The main limitation of this analysis is that we don’t have timestamps for when engagements occurred relative to when comment replies were made. It’s possible that posts receiving high engagement early on are more likely to generate comments, and creators may be more motivated to reply to comments on posts that are already performing well. This means we can’t definitively say that replying to comments causes higher engagement. The relationship could go in the opposite direction, or both could be driven by other factors like content quality or timing.

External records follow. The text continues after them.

Task: estimate the ML-DFT (r2SCAN) result for ScSnTe (P4/nmm).
Answer: B0 65 GPa

Task: estimate the ML-DFT (r2SCAN) result for La4Hf3In2S6N6 (I41/acd).
Answer: B0 104 GPa

Q: What does ML-DFT (r2SCAN) give for RbClF2 (R-3m)?
A: The B0 is 21.4 GPa.

Q: What does ML-r2SCAN+rVV10 give for MgAlIO₆ (P3̄1c)?
A: The B0 is 139 GPa.

Q: What does ML-DFT (r2SCAN) give for Fe₇CoSi₆ (Pmm2)?
A: The B0 is 198 GPa.

Q: What does ML-DFT (r2SCAN) give for K4GdSiP3O13 (P-1)?
A: The B0 is 48.8 GPa.

Q: What does ML-DFT (r2SCAN) give for CdAg₃ (I4/mmm)?
A: The B0 is 95 GPa.

Task: estimate the ML-DFT (r2SCAN) result for Ni₃Ir₂Zn (P1̄).
Answer: B0 238 GPa

Q: What does ML-DFT (r2SCAN) give for Zn2FeGe3C3 (P4/m)?
A: The B0 is 131 GPa.

Q: What does ML-DFT (r2SCAN) give for NpPt2 (Fd-3m)?
A: The B0 is 171 GPa.

Task: estimate the ML-DFT (PBEsol) result for BaSn₂Sb (Cm).
Answer: B0 36.3 GPa

Task: estimate the ML-r2SCAN+rVV10 result for Sc₂PSe (R3̄m).
Answer: B0 97 GPa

Estimates, from a fitted model

# ML-estimated formation enthalpy per atom [eV per atom]; ML-estimated Debye temperature Θ_D [kelvins]
SnHg7As4I6 -0.24 120
RbGaO2 -2.1 340
Cs2GdH5 -0.44 190
intermetallic Li0.3Mg0.7 -0.06 410
TiInCo2 -0.35 390
ytterbium tin sulfide (Yb2Sn3S6) -1.2 220
CaCsO9Ta3 -3.1 360
GeBi8O13 -1.4 250
intermetallic InCu -0.07 250
IrAs [Pnma] -0.33 290
F8Ga2Mg -3.2 450
intermetallic MoSn2 -0.05 310
Mg5SnSeS5 -1.4 390
barium cobalt fluoride (Ba4CoF10) -3.8 290
sodium ruthenium bromide (Na2RuBr5) -1.1 140
AlTe2 -0.48 180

Additionally, the sample size for Bluesky is relatively small compared to other platforms. With only around 5 thousand posts having replied comments out of 73 thousand, these results should be viewed as early directional evidence. Despite these limitations, the consistent positive association we see across both fixed effects models and Z-score analyses suggests that comment engagement and post performance tend to move together on Bluesky.